I ramble a little below, but it has all been said by TS Eliot – and exquisitely – in his Four Quartets. So I have (yet again) begun a cycle of recording of these poems. The first of the four – Burnt Norton – is in the link below.
I have been reflecting on meaning. I man convinced of a timeless wonder and purpose within which this material universe is a part. I am fortunate because I have experienced fleeting transcendent bliss, the sense that “all shall be well and all manner of thing shall be well”. I believe that the way of knowing this is not through logic, or algorithm – but direct experience of infinite loving other within people, nature and God. Why then do we think? Why speak? What purpose does our human edifice of philosophy and mathematics serve?

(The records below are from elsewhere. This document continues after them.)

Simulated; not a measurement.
{"material": "P-3m1 Ag₂F(10-10) on I-42m Zr₃GeO₈(101)", "family": "metals on semiconductors and insulators", "design": {"substrate": "Zr3GeO8", "film": "Ag2F", "fit": 1}, "method": "One abrupt interface between two stoichiometric slabs in vacuum, at 0 K, with the film strained to the substrate. Indices are on the axes of each space group's standard setting. Each crystal was relaxed beforehand in r²SCAN+rVV10 in VASP. The learned potential PET-MAD ranked its faces and endings, and with D3 chose the arrangement, and but for magnetic metals and some other magnets set the film's thinning and inner displacements and each slab's far face, which DFT holds as they are. r²SCAN+rVV10 in our DFT code (PAW, 480 eV, dipole correction) relaxed up to 6 Å on each side of the interface, and the same atoms of each slab alone, for up to three pairs of endings. The values are those of the pair with the highest work of separation less the cost of its two cuts, which is the potential's less what the bare slabs gain in DFT. Band edges are those of the unstrained bulk crystals in HSE06, plus any spin–orbit shift from r²SCAN in VASP, lined up by the atoms' potentials in each slab's middle, and followed to the interface along any field there.", "check_against_measurements": {"summary": "The barriers were compared with published measurements on 249 pairs, whatever face was measured and with a pair's two barriers related by its measured gap, and were 0.45 eV off for electrons and 0.53 for holes (root mean square), with the largest misses on wide gaps. Their differences between two substrates under one metal beat predicting none, though for electrons only narrowly without the gaps of over 5 eV, but those between two metals on one substrate didn't: they were 0.44 eV off against 0.38, though 70% of those measured at 0.2 eV or more had the right sign. The works were compared with those of 62 pairs, mostly from liquid drops on ceramics or glass and then raised by 28% (the median by which the solid metals' calculated surface energies exceed their liquids' measured surface tensions), and were 0.76 J/m² too high on average, most of all on nitrides, SiC and diamond, and their differences were worse than predicting none (1.04 against 0.54 J/m²). The dipole is unchecked. Where two metals' barriers were calculated to differ by 0.65 eV or more, the measured difference was typically a third of that, so a ranking of metals is the calculation's, and may not hold in real contacts. The 25 electron barriers that were calculated at 0.6 eV or less, with 1.5 eV or more for holes, were 0.5 eV too low on average. About a fifth of the library was added after this comparison: most of its magnets, ordered alloys and semimetals, every crystal of over 24 atoms, and those with Pr, Nd or a noble gas. Eleven electron barriers with those metals, 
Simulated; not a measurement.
{"material": "amorphous Ge₁₉Te₇₃Se₈", "family": "infrared chalcogenide glasses", "design": {"base": "Te", "second": "Ge", "second_percent": 19, "third": "Se", "third_percent": 8, "fourth": null, "fourth_percent": 0}, "nominal_atomic_percent": {"Ge": 19.0, "Se": 8.0, "Te": 73.0}, "method": "A learned potential (a NEP) cooled 6 melts of about 100 atoms (starting temperature 1200 K) at 0.7 K/ps, under 0.3 GPa, and another, PET-MAD, annealed them. r²SCAN+rVV10 then relaxed each glass's atoms and volume at 0 K. The melts were cooled under a load, which was chosen to bring six trial glasses near their measured densities. So fast a quench leaves more disorder than a real glass has, and the composition may really crystallise or unmix. VASP then calculated the cells in r²SCAN+rVV10 at one k-point, without spin. A cell counts as relaxed if no force is over 0.15 eV/Å. A learned potential proposes how the ions follow a strain or a field, and directions in which it slides are pinned. That can leave one cell's modulus a fifth too high. The moduli are Voigt's averages, an upper bound. Neighbours are counted within 0.4 Å of the sum of their covalent radii but not across four-membered rings, and their means are over the atoms. The mean bond length averages each kind of bond's median. The formation energy is from the elements' crystals and molecules, whose runs had their own cutoff and k-meshes, with no correction. The electrons' responses are plain r²SCAN's. The spectrum is of independent electrons on a finer mesh, with the empty bands raised by HSE06's shift. Tauc's line is fitted where α is 100,000 to 400,000 per cm. The index is at 1550 nm, from that spectrum alone. The index leaves out the defects' absorption, below the Tauc gap or under 0.25 eV in r²SCAN. A nearly gapless cell's index can be a fifth from the others'.", "check_against_measurements": {"summary": "Against measurements on chalcogenide films and glasses, this method's mean error, and its root-mean-square error in a change, were: density 3% low and 4% (32 cases, and 1 with no value); Young's modulus 14% low and 20% (32 cases); index 7% high and 11% (18 cases); dielectric constant κ 4% high and 24% (8 cases, and 2 with no value); Tauc gap 22% low and 29% (27 cases). Over amorphous materials of all sorts, they were 1% high and 2% for 50 bond lengths, and 1% high and 13% for 53 coordination numbers. Between like materials the Tauc gap did no better than predicting no change. There were too few cases to judge dielectric constant κ. No formation energy or thermal conductivity was compared.", "properties": {"density": {"bar": "met", "least_change_taken_as_resolved": "10%"}, "Young's modulus": {"bar": "missed, with an error in a change of 20%, against a bar of 13% and 44% for predicting no change", "least_change_taken_as_resolved": "22%"}, "refractive index": {"bar": "missed, with an error in a change of 11%, against a bar of 3.5% and 22% for predicting no change", "least_change_taken_as_resolved": "13%"}, "mean bond length": {"bar": "missed, with an error in a change of 2.7% among films, against a bar of 2% and 22% for predicting no change", "least_change_taken_as_resolved": "4%"}, "mean coordination number": {"bar": "missed, with an error in a change of 13% (15% among films), against a bar of 10% and 69% for predicting no change", "least_change_taken_as_resolved": "17%"}}, "failed": {"Tauc gap, between like materials": "an error in a change of 29%, against a bar of 9% and 24% for predicting no change"}}, "remarks": ["Tauc's line is fitted to the cells' mean r²SCAN spectrum of independent electrons, raised by that much, where α is 100,000 to 400,000 cm⁻¹."], "density_g_per_cm3": {"mean": 5.307, "standard_error": 0.035, "cells": 5}, "youngs_modulus_gpa": {"mean": 16.938, "standard_error": 1.043, "cells": 5}, "refractive_index": {"mean": 4.098, "standard_error": 0.053, "cells": 3}, "tauc_gap_ev": {"mean": 0.696, "standard_error": 0.012, "cells": 3}, "mean_coordination": {"mean": 2.48, "standard_error": 0.014, "cells": 5}, "mean_bond_length_angstrom": {"mean": 2.677, "standard_error": 0.005, "cells": 5}, "formation_energy_ev_per_atom": {"mean": 0.049, "standard_error": 0.003, "cells": 5}, "reuss_lower_bound_on_youngs_modulus_gpa": 15.07, "neighbours": {"Ge": {"Ge": {"number": 0.147, "median_distance_angstrom": 2.519}, "Se": {"number": 0.789, "median_distance_angstrom": 2.398}, "Te": {"number": 2.926, "median_distance_angstrom": 2.63}}, "Se": {"Ge": {"number": 1.875, "median_distance_angstrom": 2.398}, "Te": {"number": 0.175, "median_distance_angstrom": 2.578}}, "Te": {"Ge": {"number": 0.762, "median_distance_angstrom": 2.63}, "Te": {"number": 1.386, "median_distance_angstrom": 2.818}}}, "spectrum": {"note": "Near and below the gap it includes the defect states that so fast a quench leaves.", "photon_energy_ev": [0.2, 0.7, 1.2, 1.7, 2.2, 2.7, 3.2, 3.7], "epsilon_2": [0.0, 1.772, 6.324, 11.998, 14.768, 14.614, 12.502, 10.313]}, "notes_on_the_results": {"remarks": ["Cell 1 gave no response to a field. The electrons didn't reach self-consistency.", "Cell 3 gave no relaxation. The relaxation stalled.", "Cell 4 gave no response to a field. Its gap in r²SCAN is under 0.25 eV, which is too narrow for a finite field.", "HSE06's highest filled and lowest empty levels at Γ, which may be a defect's, lie 0.86, 0.82, 0.20 eV apart in the cells. It puts the six levels on each side of the gap 0.34 eV further apart, on average, than r²SCAN does.", "The cells' own indices are 4.020, 4.079, 4.210, and those cells' mean density is 5.274 g/cm³.", "These cells' mean spectrum absorbs at the index's wavelength (α is about 20,000 cm⁻¹), so that figure is the real part."]}, "run_times": ["melt and quench on a learned NEP in LAMMPS, and an anneal on PET-MAD-S 1.6, 6 runs (100 atoms): 1,108 to 1,295 s each on 4 vCPUs (AMD EPYC).", "r²SCAN+rVV10 relaxation in VASP, 6 runs (100 atoms): 608 to 2,190 s each on 16 vCPUs (AMD EPYC, Intel Xeon).", "r²SCAN response to a field in VASP, with no result, 2 runs: 103 to 4,425 s each on 16 vCPUs (AMD EPYC, Intel Xeon).", "r²SCAN+rVV10 elastic constants in VASP, 5 runs (100 atoms): 916 to 1,408 s each on 16 vCPUs (AMD EPYC, Intel Xeon).", "HSE06 levels in VASP, 3 runs (100 atoms): 209 to 375 s each on 16 vCPUs (AMD EPYC, Intel Xeon).", "r²SCAN optical spectrum in VASP, 3 runs (100 atoms): 430 to 522 s each on 16 vCPUs (Intel Xeon).", "r²SCAN response to a field in VASP (100 atoms): 1,775 s on 16 vCPUs (Intel Xeon).", "r²SCAN+rVV10 force constants in VASP (100 atoms): 620 s on 16 vCPUs (AMD EPYC)."]}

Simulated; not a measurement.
{"formula": "Ti5NbIn2", "space_group": "I4/mmm", "property": "relaxed structure and formation energy", "method": {"name": "r²SCAN", "program": "dft", "known_error": "On alloys and other crystals with few anions or none in our tests, it missed measured formation enthalpies by 0.05 eV per atom and volumes by 1.5% on average. Its competing phases and elements may have used any of our builds. Put on one zero, their energies agreed within 0.13 meV per atom in nine of ten, but about one magnetic run in fifty ended in another state."}, "notes": ["A learned potential took the relaxation's first steps, and DFT finished it. No distortion of lower symmetry was looked for, except any that an order of spins or orbitals brings, so the crystal may be unstable against one.", "The hull is built from a list of measured and predicted phases of these elements, in the same method. Most of those were relaxed by a learned potential and then loosely by DFT, which in a few left the potential's cell as it was.", "In our tests the cohesive energies of 22 transition metals missed by 0.4 eV per atom on average, and a compound carries its elements' errors in proportion.", "The states at the Fermi level are averaged over about 0.1 eV.", "A label such as Ti1 counts that element's sites, in the structure's order.", "The formation energy is relative to ω-Ti (lower in r²SCAN than its usual form), bcc Nb and tetragonal In.", "Our list of phases has no other structure of this formula, so none was compared.", "r²SCAN can give a metal moments that are too large, or that the real one lacks, and can choose the wrong order."], "structure": {"cell": {"a": 4.755, "c": 12.987}, "sites": [["Ti", "2a", 0, 0, 0], ["Ti", "8g", 0, 0.5, 0.115], ["Nb", "2b", 0, 0, 0.5], ["In", "4e", 0, 0, 0.2505]], "relaxed_in": "r²SCAN", "before_relaxation": {"source": "a calculated one from the Alexandria database", "space_group": "I4/mmm", "cell": {"a": 4.753, "c": 13.018}, "sites": [["Ti", "2a", 0, 0, 0], ["Ti", "8g", 0, 0.5, 0.1138], ["Nb", "2b", 0, 0, 0.5], ["In", "4e", 0, 0, 0.2494]]}}, "values": {"formation_energy_eV_per_atom": -0.18, "energy_above_hull_meV_per_atom": 17, "cohesive_energy_eV_per_atom": 4.51, "band_gap_eV": 0.0, "states_at_fermi_level_per_eV_per_atom": 0.72, "unenhanced_sommerfeld_coefficient_mJ_per_K2_per_mol_of_atoms": 1.7, "density_g_per_cm3": 6.36, "volume_Å3_per_atom": 18.35, "magnetic_order": "antiferromagnetic", "kind_of_order_is_decided_in_this_method": true, "net_moment_μB_per_formula_unit": 0.0, "dimensions_of_bonding": 3, "is_polar": false, "nearest_neighbours_Å": {"Ti–Nb": 2.81, "Ti–Ti": 2.81, "Ti–In": 2.95}, "neighbours": {"Ti1": "8 Ti at 2.81 Å, 2 In at 3.25 Å and 4 Nb at 3.36 Å", "Ti2": "7 Ti (2 at 2.81, 1 at 2.99 and 4 at 3.36 Å), 2 Nb at 2.81 Å and 4 In (2 at 2.95 and 2 at 2.96 Å)", "Nb": "12 Ti (8 at 2.81 and 4 at 3.36 Å) and 2 In at 3.24 Å", "In": "9 Ti (4 at 2.95, 4 at 2.96 and 1 at 3.25 Å), 1 Nb at 3.24 Å and 4 In at 3.36 Å"}, "lowest_mixture_of_other_formulas": [{"formula": "Ti3In", "space_group": "I4/mmm", "share_of_atoms": 0.5, "formation_energy_eV_per_atom": -0.197, "structure_is_from": "the Materials Project"}, {"formula": "Ti2NbIn", "space_group": "Cmcm", "share_of_atoms": 0.5, "formation_energy_eV_per_atom": -0.197, "structure_is_by_analogy": true}], "energy_above_that_mixture_meV_per_atom": 17}, "run_times": {"relaxation_and_ground_state": ["The learned potential PET-MAD, first guess at the structure, which DFT may not use (8 atoms): 12 s on 4 vCPUs (AMD EPYC).", "r²SCAN single point, 6 runs: from 7 s (8 atoms, 243 k-points, light settings) to 16 s (16 atoms, 128 k-points, spin-polarised, light settings) on 4 vCPUs (AMD EPYC), summing to 69 s.", "r²SCAN single point, 4 runs (spin-polarised): from 12 s (16 atoms, 128 k-points, light settings) to 17 s (16 atoms, 144 k-points, light settings) on 16 vCPUs (AMD EPYC), summing to 58 s.", "r²SCAN relaxation, 2 runs (spin-polarised): 11 s (8 atoms, 256 k-points, 6 steps) and 27 s (16 atoms, 324 k-points, 4 steps) on 16 vCPUs (AMD EPYC).", "r²SCAN single point with band energies (16 atoms, 324 k-points, bands at 102 k-points, spin-polarised): 36 s on 16 vCPUs (AMD EPYC).", "Together these used 41 vCPU-minutes."]}}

I have recently glimpsed one possibility. Whilst I have always experienced deep connection to “all that is” within Christ (and not necessarily within any particular church), I have had a rational stumbling block which I have recently resolved. Christ said “I am the way, the truth and the life. Except by me shall no man come to the Father”. How can that be? What about those before, and who are brought up in different traditions? What about Hindus and Buddhists, who I am sure access the same truth? My resolution is simple. I have come to see that it is the moments of epiphany and connection wherein reality lies. Those moments – quoting Martin Buber – of “I-Thou” rather than “I-It” living. What Christ meant I believe is that he embodied the I of I-Thou or the point of connection. So that he could truthfully be at the same time human and fragmented AND the oneness that is all-that-is which some of us call God. When he said “I”, meant both “I” as frail human and “I” as God. This is one of those mysteries and paradoxes that our rationality can’t touch – just like the physical paradox of light being at the same time a wave and a stream of individual photons.
I reached this personal insight – which allows me properly to want to follow Christ – through conversations with my dying brother Christopher last year. (Thank you Chris x)
Anyway – Eliot says it all so well – and he of course also came to Christianity – expressed in The Four Quartets. His journey from the materialist and atheist despaire expressed The Wasteland, was also one of finding “the point” of the turning world as intersection through Chist of infinity with finite.